Despite popular belief, sinkholes are not unusual in Alabama and they can come in all sizes.

"There are major land areas in Alabama that have the same issues because they contact the underground geology that's water soluble and when some of that gets dissolved it leave large holes of water. Sinkholes are very common," explains Dr. James. Hairston,-, AU Professor Emeritus/ Retired  and ACES Water Program Coordinator.

Sinkholes are frequently associated with urban development in karst landscapes.

Mining or quarrying and high water withdrawal can lead to some types of sinkholes and is what Hairston believes happened yesterday in Opelika.

A quarry is in operation just down the street from Hamby's property.

"They call it a cone of depression. The deeper the sinkhole gets, you have a cone forming away from the line quarry where the water starts dropping," says Hairton.

Officials from the Opelika quarry taped off the newly formed sinkhole Thursday and removed the tree.

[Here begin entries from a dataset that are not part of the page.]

Simulation summary

crystal & space group & case & theory & remark & result \\
\hline
Pb$_3$Cl$_5$Br & Cmc2$_1$ & at p = 4.5 GPa & BLYP & doubtful & harmonic average of the effective mass of holes over crystal directions 1.954 m_0 \\
Ge$_3$C & P3m1 & - & GFN1-xTB (tight binding) & - & K$_0$ 95 GPa \\
ordered Ga$_{0.25}$Al$_{0.75}$N & P3m1 & under biaxial strain of -0.5% in the (0001) plane & DFT (PBEsol) & without LO-TO splitting & highest phonon wavenumber at q = 0 (without LO–TO splitting) 811 cm⁻¹ \\
In$_5$GaTe$_2$Se$_4$ & P3m1 & +3.6% equibiaxial strain in (0001), other strain components zero & PBE+D3(BJ) & - & calculated direct band gap 0.203 eV \\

In 2007, Lee County sued and reached a settlement with the then owners of the rock quarry, where the quarry will pay for and repair any sinkhole related damages in a given area on public and private property.

"They say they're going to shut this thing down in August and they tell me then that it should do away with the sinkholes in this community," says Hamby.

"You have that potential anywhere close to a quarry," explains Hairton.